The UK economy has a huge dependence on financial services, and this is
increasingly based on digital platforms. Innovating new economic models around
consumer financial services through the use of digital technologies is seen as
increasingly important in developed economies. There are a number of drivers for
this, ranging from national economic factors to the prosaic nature of enabling
cheap, speedy and timely interactions for users. The potential for these new digital
solutions is that they will allay an over-reliance on the traditional banking sector,
which has proved itself to be unstable and risky, and we have seen a number of
national policy moves to encourage growth in this sector. Partly as a result of the
2008 banking crisis, there has been an explosion in peer-to-peer financial services
for non-professional consumers. These organisations act as intermediaries between
users looking to trade goods or credit. However, building self-sustaining or
profitable financial services within this novel space is itself fraught with commercial,
regulatory, technical and social problems.

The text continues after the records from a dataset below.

Mn6Ba2O9 in No. 148, (2-1-16) face by ML-r²SCAN → ionisation energy 3.23 eV
crystalline NbScN2 deposited on ZrO2, with 7 O/nm² at the interface by ML-r²SCAN (remark: a learned potential made the glass; this method failed a lab check) → gate electrode EWF 4.47 eV
MgZnTeS in No. 149, calculated at 300 K by ML-r²SCAN → isotopically pure lattice thermal conductivity 8.0 W/mK
V3Re4Rh in Im-3m by ML-r²SCAN → elastic shear modulus 140 GPa
Gd3Zr4Co17P13 in No. 71 by ML-r²SCAN → estimated electronic band gap 0.00 eV
Mn6Ag7 in No. 166, (10-11) face by ML-RPBE → O adsorption energy (RPBE) -0.50 eV
LiHoTe2 in No. 166 by ML-HSE06 (remark: 4f levels left out) → estimated electronic band gap 1.51 eV
gallium(II) oxide in No. 44 by ML-r²SCAN → isotopically pure average lattice thermal conductivity at room temperature (r2SCAN, BTE) 34 W/mK
Rb2YP2S7 in C2, at 300 K by ML-r2SCAN+rVV10 → isotopically pure lattice thermal conductivity 0.58 W/mK
amorphous As37Si5Sb58 by an ML model of a learned potential → mass per unit volume 5.53 g/cm3
BiGa2Se4 in No. 126, V_Bi center, under the most favorable growth conditions for the defect by ML-r2SCAN with HSE06 band edges (remark: further charges may be stable) → defect formation energy E^f for a mid-gap Fermi level 1.05 eV
CaFeCl4 in No. 12 by ML-r2SCAN+U+rVV10 → effective mass of electrons 7.8 m_e
Ag2CdSe2 in No. 12, (2 0 -1) face by ML-r2SCAN+rVV10 → ionisation energy 5.41 eV
Sr4MgZrSbPd2 in No. 115, (1 1 4) face by ML-r²SCAN → surface energy 0.63 J/m^2
IrTa3O9 in P63, (10-10) surface by ML-r²SCAN → ionisation energy 6.21 eV
MgS(100)/Ba2ZnN2(001) heterojunction by ML-r2SCAN+rVV10 with HSE06 band edges → hole barrier from MgS into Ba2ZnN2 -1.18 eV
HNO3 in Pnma by ML-r2SCAN+rVV10 → elastic shear modulus 8.0 GPa
two-layer Bi2S3 by ML-r2SCAN+rVV10 (remark: this method failed a lab check) → energy per unit area required to separate the layers 0.271 J/m^2
La8Rh2Pt3 in No. 12 by ML-r²SCAN → plasma energy ħω_p 2.29 eV
Fe(110)/ML MoS2 junction by ML-r2SCAN+rVV10 → ideal work of separation (unrelaxed) 1.63 J/m^2
PbCoSeS in No. 63, (1 3 0) face, from the bulk band edges by ML-HSE06 → ionisation energy 5.36 eV
ScMnFeGe3 in Cmmm, Ge migration by the vacancy mechanism, path: the easiest by ML-r2SCAN on a learned potential's paths → migration energy barrier 0.65 eV
a-Al–Hf–O–N (23.2 at.% Al, 18.3 at.% Hf, 32.8 at.% O and 25.7 at.% N) by ML-r2SCAN+rVV10 (remark: a learned potential made the glass) → density (d) 6.66 g/cm3
amorphous SiO2/HfO2 with a mixed-oxide dipole layer (50% Ta, 50% Tm) by ML-r²SCAN (remark: a learned potential made the glass; this method failed a lab check; the HfO2 is largely crystalline) → threshold voltage shift -0.083 V
Sc3Fe7B2 in No. 166 by ML-r²SCAN → plasma energy ħω_p 2.53 eV
stannic sulfide in No. 166, Cl_S center by ML-DD-RSH-CAM (remark: further charges may be stable) → transition level ε(0/1+) measured from the VBM 2.45 eV
Hf3TiSb2P2 in No. 156 by ML-r²SCAN → incompressibility 126 GPa
YBO3(100)/LaCuOS(001) heterojunction by ML-r2SCAN+rVV10 with HSE06 band edges → hole barrier from YBO3 into LaCuOS -2.93 eV
MgIn2S4(100) with a SrTiO3(100) overlayer by ML-r2SCAN+rVV10 (remark: this method failed a lab check) → work per unit area to separate the interface into two free surfaces 0.79 J/m^2
SnW(PO4)2 in No. 12, (3 1 -1) face, from the bulk band edges by ML-HSE06 → ionisation energy 6.58 eV
a-NbBN (atomic ratio Nb:B:N = 79:15:6, 2.510 g/cc) by ML-r2SCAN+rVV10 (remark: a learned potential made the glass) → E_form -0.01 eV per atom
Zn(0001)/ML MoSe2 junction by ML-r2SCAN+rVV10 with HSE06 band edges (remark: this method failed a lab check) → E_c − E_F at the interface 0.57 eV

This document reports on the value, use and interpretation of infrastructure in digital
intermediaries to their users, describing analysis of contextual field studies carried
out in two retail digital financial intermediary organisations: Zopa Limited and the
Bristol Pound. It forms the second milestone document in the 3DaRoC project,
developing patterns of use that have arisen on the back of the technical
infrastructures in the two organisations that form cases for examination. Its purpose
is to examine how the two different technical infrastructures that underpin the
transactions that they support–composed of the back-office hardware and software,
data structures, the networking and communications technologies used, supported
consumer devices, and the user interfaces and interaction design–have provided opportunities for users to realise their financial and other needs. While we orient
towards the issues of service use (and its problems), we also examine the activities
and expectations of their various users.
Our research has involved teams from Lancaster University examining Zopa and
Brunel University focusing on the Bristol Pound over approximately a one-year
period from October 2013 to October 2014. Extensive interviews, document
analysis, observation of user interactions, and other methods have been employed
to develop the process analyses of the firms presented here.
This report comprises of three key sections: descriptions of the user demographics
for Zopa and the Bristol Pound, a discussion about the user experience and its role
in community, and an examination of the role of usage data in the development of
these a products. We conclude with final analytical section drawing preliminary
conclusions from the research presented.